Posted by: Margaret on 19 May 06

Hydro-Quebec is also talking about that. I wish they'd invest in smart meters in which you can plug a nice graphical monitor that you can have inside the house.

One of the problem with the meters here is that you never see them..

Posted by: Michael G. Richard on 19 May 06

It'd be nice if these reports became a bit judgemental and told you when you were being a pig with your energy consumption :) I wonder if there'd be lawsuits.

The judgement could be done by comparing your consumption against averages, perhaps... or against historical data for your account based on time of year.

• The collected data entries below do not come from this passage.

First-principles data

* WO2Cl2 on clean Cu(111), coverage 1.14 × 10¹⁴ cm⁻², molecular state: r2SCAN+rVV10 (remark: at best metastable, as a reacted form is lower in r2SCAN+rVV10) min. d(O–Cu), adsorbate O to surface Cu 2.08 Å, maximum adsorption-induced W–O bond length change 0.038 Å, maximum adsorption-induced W–Cl bond length change 0.004 Å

Calculated properties

With N12, we obtain for Mg-site Zr in AlB2-type MgB$_{2}$ (4.17% Zr doping) a DOS within ~0.4 eV of E$_{F}$ of 0.212 states/eV per atom. Calculations on the ytterbium indium carbide Yb$_{3}$InC (space group No. 221) with r2SCAN+rVV10 yield a DOS within ~0.4 eV of E$_{F}$ of 5.370 states/eV per atom. Calculations on Cu-site Pd in AgCuIn$_{4}$ intermetallic (space group No. 69) (1 of 4 replaced) with r2SCAN+D3(BJ)-ATM yield a DOS within ~0.4 eV of E$_{F}$ of 0.363 states/eV per atom. Calculations on a neutral vacant Al site in Y$_{4}$Au$_{3}$Al intermetallic (space group No. 25) (32-site supercell) with GGA-PBEsol yield a DOS within ~0.4 eV of E$_{F}$ of 0.852 states/eV per atom. Calculations on a neutral S interstitial in Ta2NbIn2S6 (space group C2) (33-atom cell) with GGA-PBEsol yield a DOS within ~0.4 eV of E$_{F}$ of 0.279 states/eV per atom. Calculations on Sc-site W in AlB2-type ScB$_{2}$ (1 of 8 replaced) with HSEsol yield a DOS within ~0.4 eV of E$_{F}$ of 0.174 states/eV per atom. With LDA, we obtain for Ti$_{3}$AgCu$_{4}$ intermetallic (space group No. 25) a DOS within ~0.4 eV of E$_{F}$ of 0.833 states/eV per atom. Calculations on Sb-site Ge (5-fold site) in copper titanium antimonide CuTi$_{2}$Sb$_{3}$ (space group No. 115) (1 of 12 replaced) with GGA-PBEsol yield a DOS within ~0.4 eV of E$_{F}$ of 0.711 states/eV per atom.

DFT results

HSE06 on r²SCAN+rVV10 geometries run on P42/nmc tetragonal ZrO2, Gd on 6.25% of cation sites, compensating O vacancies on 1.56% of O sites, Zr30Gd2O63 SQS supercell, one configuration, matched to the polar phase's (111) plane at +3% biaxial strain, own lowest-energy orientation (remark: not checked against measurements; the tetragonal cell is distorted, and is tetragonal only on average; 4f levels left out) finished: calculated energy gap (counting any defect levels) = 5.5 eV
HSE06 hybrid DFT run on SiO2/Si(001) (model 2), O atom (bonded to 2 Si at 1.62 to 1.64 Å with an angle of 144°; 3.5 Å from the defect's centre; 2.8 Å into the Si from the interface) at a regular Si-Si bond with added H (charge 0; spin moment 1 μB; 1.8 Å into the Si from the interface) in a stack (remark: one small model of the interface; atoms move off their sites; the passivant doesn't stay bonded at the defect; the named bond stays whole, and another breaks) finished: ground-state IAO charge of O = -0.89 e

DFT results

We ran PBEsol on TaNbP2 [Cm, #8] ((010) biaxial strain, ε = +1.6%) and found that its longest distance from Ta to its first shell of neighbours is 2.544 Å and its strain normal to the (010) plane is -1.318 %.

We ran PBEsol on weberite-type Y3TaO7 [C222_1, #20] (-1% [010] uniaxial strain) and found that its longest distance from Ta to its first shell of neighbours is 2.019 Å and its mean transverse strain is 0.273 %.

Computed values

According to LDA, ScSF (P4/nmm) has a directional harmonic mean hole mass ⟨1/m_h*⟩⁻¹ of 0.490 mₑ.

At the PBEsol level, GdInO3 (P-3m1) (2 + 2 superlattice) (remark: doubtful) shows a directional harmonic mean hole mass ⟨1/m_h*⟩⁻¹ of 0.792 mₑ.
Hf3SnO8 in P-43m by r2SCAN+SOC → calculated band gap 4.72 eV
Nb2W3Al in R-3m, same cell size and shape as Nb2V3Al by HSE12s → calculated band gap 0.00 eV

First-principles data

Task: estimate the HSE06 result for a neutral Ca-on-In antisite (10-fold site) in CaCu4In8 (C2/m) (26-atom cell, from the pure elements) (remark: doubtful: it includes the strain energy of another functional's geometry).
Answer: formation energy E_f -0.23 eV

Computed values

PtSTe on WSSe by r2SCAN+rVV10 with HSE06 band edges (remark: this method failed a lab check: barrier for holes) → valence band step from PtSTe to WSSe -0.244 eV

Posted by: mattbg on 20 May 06

A good way to get to people would be to extrapolate what it would cost them over a year (and the next 5, 10, 15 years) from current power use (or the day's average).

So by unplugging stuff and making changes, they'd see a bigger difference in the projected results instead of just the smaller numbers for that day.

Posted by: Michael G. Richard on 20 May 06

That's a good idea: extrapolate the difference in disposable income someone will experience through a given behavioral change. Swap all your blubs for CFLs and you'll have $42 a year more to spend as you like... that sort of thing.

Posted by: Alex Steffen on 20 May 06

Yeah, and with high-tech sensors like the one shown in the picture of this post, you can have the hybrid-car effect; the fuel economy feedback changes the way people drive and it becomes almost like a game to improve your "score".

I'm fairly sure a similar effect would happen in houses equipped with these energy monitors.

Posted by: Michael G. Richard on 20 May 06

Semi-famous, perhaps apocryphal story: a development of identical town houses was built in the Netherlands, except a large portion had electrical and gas meters out of sight in basements and the rest had the meters in the entrance halls. Guess which townhouses consistently had lower energy consumption? Make the meters visible, compelling and easy to read, and who knows what could happen?